On-shell renormalization (Srednicki ch31)

Hi,

In $$\phi^4$$ theory, Srednicki deduces the self energy (equation 31.5), as:
$$\Pi(k^2)=\frac{\lambda}{2(4\pi)^2)} \left[ \frac{2}{\epsilon}+1+ln\left(\frac{\mu}{m^2}\right)\right]m^2-Ak^2-Bm^2$$

I understand how he gets to this just fine, but now I'm trying to impose the usual on-shel (OS) renormalization scheme, which I believe means $$\Pi(-m^2)=0$$ and $$\Pi'(-m^2)=0$$ (Which are due to needing the exact prop to have poles and residues in correspondance with the Lehman-Callen form of it).

I'm having some issues doing this and I really don't understand why.
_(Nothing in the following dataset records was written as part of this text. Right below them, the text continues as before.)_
These calculated values have been blurred a little, so none is exact.

For the metastable (-3/-4) charge transition level above the VBM of the complex formed by Si replacing Hf and Ta replacing Hf in ordered Hf0.5Zr0.5O2 (Pc, an ordered alloy) (remark: some electrons of Si_Hf–Ta_Hf(-4) may be the host's own; Si_Hf–Ta_Hf(-4) may not be converged), approximate DFT-r2SCAN yields 4.72 eV.
The table lists the approximate DFT-r2SCAN metastable (+2/+1) charge transition level above the VBM for the complex formed by W replacing Hf and an O self-interstitial in monoclinic HfO2 (P21/c) (remark: W_Hf–O_i(+2) is lower with its parts further apart) as about 1.3 eV.
The predicted metastable (+2/+1) charge transition level above the VBM for the complex formed by F replacing O and the O vacancy in ZnO, using approximate DFT-HSE06, is about 0.9 eV.
What does approximate DFT-r2SCAN give for the metastable (+8/+7) charge transition level above the VBM of the complex formed by C replacing O and C replacing O in monoclinic ZrO2 (P21/c) (remark: C_O–C_O(+8) has rearranged away from the named sites; C_O–C_O(+8) may not be converged; a level of C_O–C_O may be missing)? 0.8 eV.
Estimated by a model fitted to DFT

Pm-3n Mo3Si(100) on P4/mmm PdHg(101) | ML-r2SCAN+rVV10 | work of separation W_sep: 2.81 J m⁻²
Li (110)/MoO2 (010) interface | ML-r2SCAN+rVV10 (remark: this method has passed no lab check, and failed one on pairs that react) | work of separation W_sep: 2.58 J m⁻²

Firstly I set (to remove the mu depedence and the 1/epsilon infinity) :

$$B=\frac{\lambda}{16\pi^2}\left[ \frac{1}{\epsilon}+\frac{1}{2}+\kappa_B+ln\left(\frac{\mu}{m^2}\right)\right]$$.

Thus

$$\Pi(k^2)=-\frac{\lambda}{16\pi^2}\kappa_Bm^2-Ak^2$$

But now, imposing $$\Pi(-m^2)=0$$ leads to:

$$A=\frac{\lambda}{16\pi^2}\kappa_B$$

So,

$$\Pi(k^2)=-\frac{\lambda}{16\pi^2}\kappa_B(m^2+k^2)$$

Finally, imposing $$\Pi'(-m^2)=0$$ leads to:

$$-\frac{\lambda}{16\pi^2}\kappa_B=0$$

and thus $$\Pi(k^2)=0$$

I really don't know what I'm doing that could be possibly wrong. Appreciate any help whatsoever, thanks.